Flushing a transformation

Transformations normally have grouping factors: total size of the input files, number of files, etc. There are cases when the grouping conditions cannot be reached, for example if there are not enough files in the run to reach the threshold defined. In that case, the transformation can be flushed, meaning create tasks anyway with whatever is there.

The flushing is a manual operation that only has an impact on the files present at the moment of triggering it, meaning that if new files arrive later, they will accumulate again: a transformation does not stay in “flush mode”.

Flushing a run in a transformation

Many transformations have a grouping by Run on top of a running by size/files. The same as described previously can happen: within a given run, the grouping conditions cannot be reached. In that case, it is possible to flush the run. There are two major differences compared to flushing a transformation:

  1. Flushing a run is definitive
  2. The procedure can be automatic

1. Flushing a run is definitive

Once a run is set to flush, it will stay in this state. This means that if new files arrive after flushing the run, they will not be accumulated, and a new task will be create for each and every file that arrives. This is not what you want normally. You can check here how to make sure that you can manually flush a run in the Merging: Flushing runs

2. Automatic run flushing for Merging

The principle always consists in going back to the RAW files of a run, and making sure that all of them have descendants in the current production. In practice, we count the number of RAW ancestors of the files in the production, and compare it with the number of RAW files declared in the BKK. These two numbers must match. This count is done by stream.

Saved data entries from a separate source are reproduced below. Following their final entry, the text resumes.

Output of a DFT surrogate (not first-principles results)

RuSi2Se4 (space group P-1), Cl on Se's site by ML-r2SCAN with HSE06 band edges (remark: further charges may be stable) => ε(+/0) − E_v 1.3 eV
Sr3SiO5 (space group P4/nmm), interstitial O by ML-HSE06 (remark: further charges may be stable) => ε(+/0) − E_v 0.5 eV
C6H5N3OS (space group P21), Se dopant on a C site by ML-HSE06 (remark: further charges may be stable) => ε(+/0) − E_v 0.5 eV
Cu3TaSe2O2 (space group Cmm2), vacancy on the O sublattice by ML-DD-RSH-CAM (remark: further charges may be stable) => ε(+/0) − E_v 1.0 eV
K3NbSe4 (space group Pnma), W on Nb's site by ML-HSE06 (remark: further charges may be stable) => ε(+/0) − E_v 1.6 eV
FeGa3OP3 (space group P1), antisite Ga on the Fe sublattice by ML-HSE06 (remark: further charges may be stable) => ε(+/0) − E_v 0.9 eV
ordered Mg0.75Hg0.25S (space group P-43m), Mg self-interstitial by ML-HSE06 (remark: further charges may be stable) => ε(+/0) − E_v 2.8 eV
Si16C17 (space group P31m), P on C's site by ML-r2SCAN with HSE06 band edges (remark: further charges may be stable) => ε(+/0) − E_v 2.5 eV
Ba2OSe (space group P4/nmm), F dopant on a Se site by ML-HSE06 (remark: further charges may be stable) => ε(+/0) − E_v 2.8 eV
ordered GaSb0.5P0.5 (space group P-4m2), antisite P on the Ga sublattice by ML-r2SCAN (remark: further charges may be stable) => ε(+/0) − E_v 0.5 eV
ordered Mg0.25Hg0.75Te (space group P-43m), Nd dopant on a Hg site by ML-r2SCAN+rVV10 with HSE06 band edges (remark: further charges may be stable; 4f levels left out) => ε(+/0) − E_v 0.8 eV
ordered Cd0.25Zn0.75Se (space group P-4m2), Nd dopant on a Cd site by ML-HSE06 (remark: further charges may be stable; 4f levels left out) => ε(+/0) − E_v 2.1 eV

# ML estimates for materials that may not exist (not calculations)

| compound | symmetry | case | functional | remark | result |
|---|---|---|---|---|---|
| Sc2NiRh3 | P4/mmm | - | ML-DFT (r2SCAN) | - | bulk modulus 169 GPa |
| Sr3La2Ta4SnO19 | No. 44 | - | ML-r²SCAN, quasi-harmonic to first order | - | mean linear thermal expansion at 300 K by r2SCAN 7.6 10⁻⁶/K |
| Mn9SiNi2N3 | No. 12 | (2 0 -1) facet | ML-RPBE | - | adsorption energy of H by RPBE -0.44 eV |
| amorphous Si59Al29Ti12 oxide | - | - | ML-DFT (r2SCAN) | a learned potential made the glass | predicted gap with tail states 3.16 eV |
| Ba5PbW4O18 | No. 5 | - | ML-hybrid DFT (HSE06) | - | predicted band gap 4.44 eV |
| GdPt2In | No. 194 | - | ML-DFT (r2SCAN) | - | predicted band gap 0.00 eV |
| α-Po(110) covered by antifluorite Na2O(111) | - | - | ML-r²SCAN+rVV10 | this method failed a lab check | work of separation 0.40 J/m² |
| orthorhombic Mg2SiO4(101) on top of tetragonal HgI2(001) | - | - | ML-r²SCAN+rVV10 with HSE06 band edges | - | valence offset (film less substrate) -0.30 eV |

The only runs that are considered for flushing are the runs marked as ‘finished’ in the bookkeeping.

However, it might happen that a run does not get flushed. This normally shows an issue at the Stripping level. Consider the following example, with a Run that contains 3 raw files:

RAW file RDST file Stripping output
A.RAW A.RDST A.stream1, A.stream2, A.stream3
B.RAW B.RDST B.stream2, B.stream3, B.stream4
C.RAW C.RDST C.stream3, c.stream4

So, when looking at the ancestors per stream, we find:

Stream Nb of RAW ancestors
stream1 1
stream2 2
stream3 3
stream4 2

In that case, the flushing of the run will be triggered by stream3, since it finds the 3 ancestors. However, if in the stripping production, one file is never stripped because problematic, no stream will ever have all the raw files as ancestors, and the run will never be flushed. Hence, the run status in the merging is a good way to check the stripping :-)

Note that the script transformation-debug is more clever that the plugin, and can warn of such situations.